`parlay::sequence` constructor much slower than reserve + fill, and both slower than `std::vector`

[WhateverLiu]

The following code measures

1. Time for creating parlay::sequence via reserve + fill and the number of distinct buffers allocated in 100000 iterations of a parallel for loop.
2. Time for creating parlay::sequence via its constructor and the number of distinct buffers allocated in 100000 iterations of a parallel for loop.
3. Time for creating std::vector via its constructor and the number of distinct buffers allocated in 100000 iterations of a parallel for loop.

#include <iostream>
#include <vector>
#include <chrono>
// #include "infra/infra.hpp"
#include <parlay>

int main() {
  int ntab = 100000;
  auto now = std::chrono::steady_clock::now();
  auto ptrs1 = parlay::tabulate(ntab, [&](int i)->auto {
    parlay::sequence<double> a; a.reserve(20000); std::fill(a.begin(), a.end(), 0);
    parlay::sequence<double> b; b.reserve(20000); std::fill(b.begin(), b.end(), 0);
    return std::pair(a.data(), b.data());
  });
  std::cout << "Reserve and fill, time cost = " << std::chrono::duration_cast<
    std::chrono::microseconds> (std::chrono::steady_clock::now() - now).count();
  std::cout << "\nNumber of distinct vectors allocated = " << 
  parlay::remove_duplicates(parlay::slice(
      &ptrs1.front().first, &ptrs1.back().second + 1)).size() << "\n\n";
  decltype(ptrs1)().swap(ptrs1);
  
  
  now = std::chrono::steady_clock::now();
  auto ptrs2 = parlay::tabulate(ntab, [&](int i)->auto {
    parlay::sequence<double> a(20000, 0);
    parlay::sequence<double> b(20000, 0);
    return std::pair(a.data(), b.data());
  });
  std::cout << "Plain initialization, time cost = " << std::chrono::duration_cast<
    std::chrono::microseconds> (std::chrono::steady_clock::now() - now).count();
  std::cout << "\nNumber of distinct vectors allocated = " << 
    parlay::remove_duplicates(parlay::slice(
        &ptrs2.front().first, &ptrs2.back().second + 1)).size() << "\n\n";
  decltype(ptrs2)().swap(ptrs2);
  
  
  now = std::chrono::steady_clock::now();
  auto ptrs3 = parlay::tabulate(ntab, [&](int i)->auto {
    std::vector<double> a(20000, 0);
    std::vector<double> b(20000, 0);
    return std::pair(a.data(), b.data());
  });
  std::cout << "Use std::vector, time cost = " << std::chrono::duration_cast<
    std::chrono::microseconds> (std::chrono::steady_clock::now() - now).count();
  std::cout << "\nNumber of distinct vectors allocated = " << 
    parlay::remove_duplicates(parlay::slice(
        &ptrs3.front().first, &ptrs3.back().second + 1)).size() << "\n\n";
  decltype(ptrs3)().swap(ptrs3);
} 

Compiling with g++ -std=c++20 -O2 -lpthread -march=native code/cpp/parlayTest.cpp -o test, a sample printout can be:

Reserve and fill, time cost = 59335
Number of distinct vectors allocated = 28

Plain initialization, time cost = 154726
Number of distinct vectors allocated = 49

Use std::vector, time cost = 50010
Number of distinct vectors allocated = 34

The numbers 28 and 49 will change in different runs.
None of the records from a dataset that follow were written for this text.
r2SCAN+rVV10 gives NiAuIn₄ (P4/mmm, #123) a V/N of 21.1 Å^3/atom.

SevenNet-0 (machine-learned potential) predicts that BaTeI (Immm) has a V/N of 45.0 Å^3/atom.

PBEsol predicts that Sr₂AlGeBi (P2₁/m, #11) has a V/N of 31.1 Å^3/atom.

PBEsol gives Cs₂Rb₃CuSb₂ (R3m, #160) a V/N of 39.8 Å^3/atom.

SevenNet-0 (machine-learned potential) predicts that Rb₄ThSe₄ (P1̄, #2) has a V/N of 41.2 Å^3/atom.

r2SCAN gives LiMn₃Pt₄Sn₄ (P4̄3m, #215) a V/N of 19.9 Å^3/atom.

PBEsol predicts that Hg₆S₅Se (Cm, #8) has a V/N of 26.1 Å^3/atom.

PET-OMat-S (machine-learned potential) predicts that Mn₃Co₅Ni₂ (P4/mmm, #123) (remark: not the ground state) has a V/N of 11.1 Å^3/atom.

r2SCAN predicts that ordered In₀.₇₅Ga₀.₂₅SeTe (P1, #1) has a V/N of 30.7 Å^3/atom.

MACE-MPA-0 (machine-learned potential) gives UCrO₄ (P2₁/c, #14) a V/N of 12.9 Å^3/atom. Measurements on UCrO4 (Pbcn) find a volume of 12.09 Å³/atom (diffraction).

r2SCAN gives ZnSiN2 (I-42d) a V/N of 10.2 Å^3/atom.

HSE06 gives wurtzite CdTe a V/N of 35.4 Å^3/atom. Experimentally, CdTe (F-43m) has a volume of 34.01 Å³/atom (diffraction).

PET-OMat-S (machine-learned potential) gives V₂CoNiSi₂ (R3̄m, #166) (remark: doubtful: it relaxed to a cell whose proportions differ from the given one's by over 8%) a V/N of 13.7 Å^3/atom.

SevenNet-0 (machine-learned potential) gives RbCoBiCl₆ (P312, #149) a V/N of 32.1 Å^3/atom.

PET-MAD-S 1.6 (machine-learned potential) predicts that Nb₅Al (Cmmm, #65) has a V/N of 17.7 Å^3/atom.

MACE-MPA-0 (machine-learned potential) predicts that BaLaPd₂Ga₂ (P3̄m1, #164) has a V/N of 25.5 Å^3/atom.

HSE06 gives ScHf2Zn3 (P4/mmm) a V/N of 18.2 Å^3/atom.

PET-MAD-S 1.6 (machine-learned potential) gives PdAu2 (R-3m) a V/N of 16.8 Å^3/atom.

r2SCAN gives Sc₃O (R3̄c, #167) a V/N of 17.8 Å^3/atom.

r2SCAN gives Pb₃Hg₃SeTe₅ (Cm, #8) a V/N of 36.1 Å^3/atom.

TPSS predicts that Ca4GeTe2S3 (C2) has a V/N of 26.6 Å^3/atom.

SevenNet-0+D3(BJ) (machine-learned potential) gives In2GaAlSe6 (C2/c) a V/N of 25.1 Å^3/atom.

PET-OMat-S (machine-learned potential) predicts that ordered ZnS₀.₅Se₀.₅ (Pmc2₁, #26) has a V/N of 21.9 Å^3/atom.

LDA predicts that UBi (Fm-3m) has a V/N of 29.6 Å^3/atom. When it is measured, the volume is 32.22 Å³/atom (diffraction).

What surprised me a little bit is that (i) parlay::sequence() is substantially slower than reserve + fill and triggers more new allocations, (ii) using parlay::sequence is slower than using std::vector.

I have long believed in the superiority of parlay's memory allocation, but this example says otherwise. Is there a simple explanation?

What's the rule of thumb for allocating sequences within a parallel for loop using parlay?

Thanks a lot!